Bourdin’s famous series of mannequin legs was taken for an advertisement campaign for Charles Jourdan, a high-end shoe brand. Bourdin tackled the project by embarking upon a road trip around Britain in August 1979. He came up with an infinitely wide range of ideas as to the positioning of the mannequin legs. This resulted in shots of parks, roads, industrial sites, and even the bath. The images often seem less about the shoes than the setting. Bourdin’s picturesque Normandy upbringing is credited for his preoccupation with landscapes, which is evident in the Polaroids that Bourdin used to plan his images. By following his fascination with setting, Bourdin produced an entire fashion campaign without using a single model.

©Guy Bourdin

Bourdin’s favourite artists and movements frequently crept into his work, often resulting in images which were macabre, or borderline pornographic. He channelled Alfred Hitchcock’s use of suspense, as his photographs left the viewer on tenterhooks, wondering about the full narrative of the shot. For example, one image shows the outline of a body at a murder scene, with a pair of pink wedge shoes left as evidence. Was Bourdin portraying the owner of the heels as a femme fatale, or Hitchcock-esque ‘blonde victim’?

©Guy Bourdin

There are nods to the Surrealist movement throughout the exhibition, and especially to the idea of ‘convulsive beauty’, which simultaneously disturbs and delights. In one image, the model is covered with glass beads to give a distorted, yet ethereally beautiful, perspective on the human face. Bourdin also subscribed to more orthodox advertising techniques, such as the ‘Droste’ effect, which repeated a segment of the image over and over again. The most famous example of this is the ‘fingernails’ image, which hinted at Dali’s Surrealist repeated motif of hands.

©Guy Bourdin

Bourdin created video shorts of his shoots, known as cine films, using a simple Super 8 camera. Somerset House has devoted an entire room to these films, which give a sense of the movement of the models as they posed for that one perfect shot. The films produced an intimate insight into image making at a time when ‘behind the scenes’ video footage was not freely available. Other multi-media peeks into Bourdin’s work include his detailed sketch plans, which include the exact dimensions of subjects within the shot. Bourdin’s extensive artistic talents are also shown by his early paintings, which are hung side by side with the photographs that the paintings later inspired.

©Guy Bourdin

Guy Bourdin was not content with taking traditional commercial shots, which overtly advertised products and confined themselves to ‘fashion stories’. Bourdin’s stories were more likely to contain suspense, sex, and invisible women, as he played with the viewer’s perspective and pushed limits of acceptability in his subject matter.

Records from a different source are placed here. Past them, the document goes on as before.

DFT results

formula & space group & system & functional & remark & result & lab value \\
\hline
SnSiO3 & R-3, rhombohedral & neutral vacant oxygen site (Va(O)), 30-atom supercell, elemental reference states & r²SCAN & - & ΔE_f 5.8 eV & - \\
(1 1 0)-oriented D03 Ta3W surface & Fm-3m, cubic & 9.2 Å thin film & MGGAC & - & electronic DOS in a window of about ±0.2 eV centered on the Fermi energy 1.008 states/eV per atom & - \\
(1 1 0)-oriented Ta5Mo4 surface & I4/mmm, tetragonal & 13.6 Å thin film & PBEsol & - & electronic DOS in a window of about ±0.2 eV centered on the Fermi energy 0.799 states/eV per atom & - \\
(1 0 0)-oriented neodymium oxide bromide surface & P4/nmm, tetragonal & 4.0 Å thin film & r²SCAN & - & ionization energy 6.2 eV & - \\
W3Se2Te4 & P-6m2, hexagonal & iodine on the selenium site (I(Se)), substitution level 1/8 & HSE06 & doubtful & net spin magnetization integrated over the cell 0.500 μB; largest local magnetic moment (spin contribution) 0.192 μB & - \\
Y8As3Te4Se & R-3m, rhombohedral & zirconium on the yttrium site (Zr(Y)) (next to 3 As and 3 Te), substitution level 1/16 & r²SCAN & - & cell parameter a 8.364 Å; lattice parameter c 21.12 Å; mean dopant-site bond length (CN = 6) 2.946 Å; relative change in mean atomic volume -0.928 % & - \\
Sr3FeN3 & P63/m, hexagonal & yttrium on the strontium site (Y(Sr)), substitution level 1/12 & r²SCAN & - & electronic DOS in a window of about ±0.4 eV centered on the Fermi energy 0.167 states/eV per atom; spin polarization around the Fermi energy -16.62 %; net spin magnetization integrated over the cell 0.996 μB; largest local magnetic moment (spin contribution) 2.789 μB & - \\
(0 1 0)-oriented LaYCo2 surface & Amm2, orthorhombic & 6.0 Å thin film & optB86b-vdW & - & electronic DOS in a window of about ±0.2 eV centered on the Fermi energy 1.251 states/eV per atom & - \\
Pt3TeSe3S2 & Cm, monoclinic & - & TM & doubtful: it includes the strain energy of another functional's geometry & mixing enthalpy with respect to Cm Pt3TeS5 and Cm Pt3TeSe5 6.708 meV/atom & - \\
HgInPSe & R3m & - & HSE06 & - & ΔE_f -0.3 eV per atom & - \\
MgScAu4Zn2 & R-3m, rhombohedral & neutral gold-on-zinc antisite defect (Au(Zn)), calculated in a cell of 32 atoms & HSE06 & - & electronic DOS in a window of about ±0.4 eV centered on the Fermi energy 0.268 states/eV per atom & - \\
ScTlGeBr6 & P312 & (11-20) surface, 14.0 Å film & HSE06 & - & surface energy σ 0.1 J/m2 & - \\
TaNb2Mo13 & P4/mmm, tetragonal & - & r²SCAN & - & volume per atom 16 Å³ per atom & - \\
Cs2KCrBr6 & Fm-3m & (110) surface, 11.8 Å film & PBEsol & - & surface energy σ 0.2 J/m2 & - \\
WRh3 & Pmmn & (100) surface, 4.3 Å film & r²SCAN & - & electronic DOS in a window of about ±0.2 eV centered on the Fermi energy 1.282 states/eV per atom & - \\
MgCd3Se4 & P-43m & - & r²SCAN & - & volume per atom 28 Å³ per atom & - \\
CaSc2Zn9 & C2/m & neutral Zn vacancy (site 1 of 4), 36-atom cell & r²SCAN & - & electronic DOS in a window of about ±0.4 eV centered on the Fermi energy 0.558 states/eV per atom & - \\
Ga6Al2P4Sb3As & Cm & - & PBEsol+D3(BJ) & - & theoretical E_g 0.2 eV & - \\
(1 1 0)-oriented TiPt2Cu surface & P4/mmm, tetragonal & 4.6 Å thin film & r²SCAN & - & mean nearest-neighbour (NN) spacing 2.560 Å; slab thickness between the outermost nuclei 2.474 Å; shortest interatomic contact 2.536 Å & - \\
(1 0 0)-oriented CaZn2Si2 surface & I4/mmm, tetragonal & 6.3 Å thin film & r²SCAN & - & theoretical E_g 0.0 eV & - \\
Ta2Nb4CN5 & P-6m2, hexagonal & neutral vacant carbon site (Va(C)), 48-atom supercell, elemental reference states & PBEsol & - & ΔE_f 2.2 eV & - \\
magnesium molybdate & P4/nbm, tetragonal & - & HSE06 & - & density ρ 4.761 g/cm^3; mean nearest-neighbour (NN) spacing 1.860 Å; cell parameter a 5.192 Å; lattice parameter c 4.768 Å; average bond length from Mg to its 8 closest atoms 2.259 Å & - \\
Cu3Au-type CrPt3 & - & - & HISS & - & net magnetization 0.7 Bohr magnetons per atom & saturation moment per atom = 0.63 μB (spontaneous magnetization) \\
IrAlO4 & Cmmm, orthorhombic & - & HSE06 & doubtful: it includes the strain energy of another functional's geometry & ΔE_f -1.6 eV per atom & - \\
MgCuVO4 & Cmcm & Zr substituting for V, 1 in 4 & r²SCAN & - & cell parameter a 5.749 Å; unit-cell edge length b 8.690 Å; lattice parameter c 6.383 Å; mean dopant-site bond length (CN = 4) 1.955 Å; relative change in mean atomic volume 3.872 % & - \\
Cs2SrZn2Se4 & C2/m, monoclinic & - & HSE06 & - & theoretical E_g 2.8 eV & - \\
full-Heusler Co2FeAl & - & manganese on the cobalt site (Mn(Co)), substitution level 1/16 & r²SCAN+rVV10 & - & energy of substitution 0.6 eV & - \\
Mn5FeCo4 & P4/mmm, tetragonal & - & PBEsol+SOC & - & theoretical E_g 0.0 eV & - \\
GdCu2In & - & (110) film, about 9 Å thick, with Hf for the outermost Gd & PBEsol & - & mean nearest-neighbour (NN) spacing 2.713 Å; vertical height h between the lowest and highest atoms 7.004 Å; distance from a substituted site to the nearest host atom in the film 2.601 Å & - \\
Ca4N2Se & Cmcm, orthorhombic & bromine on the selenium site (Br(Se)), substitution level 1/4 & DD-RSH-CAM & doubtful & net spin magnetization integrated over the cell 0.500 μB; largest local magnetic moment (spin contribution) 0.039 μB & - \\
(0 1 0)-oriented iridium diphosphide surface & P21/c, monoclinic & 14.5 Å thin film & rev-vdW-DF2 & doubtful: it includes the strain energy of another functional's geometry & surface energy σ 2.1 J/m2 & - \\
pyrite-type palladium diselenide & - & manganese on the palladium site (Mn(Pd)), substitution level 1/8 & MS2 & doubtful: it includes the strain energy of another functional's geometry & energy of substitution -0.6 eV & - \\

Somerset House displays the meticulous care with which Bourdin produced his photographs, showcasing Polaroids, sketches, and cine films, which Bourdin was at pains to produce and save. It is almost as if he was conscious of the fact that audiences in later decades would want to explore his innovative process as an image maker.

©Guy Bourdin

Guy Bourdin: Image Maker is in its final weeks, running until March 15th 2015.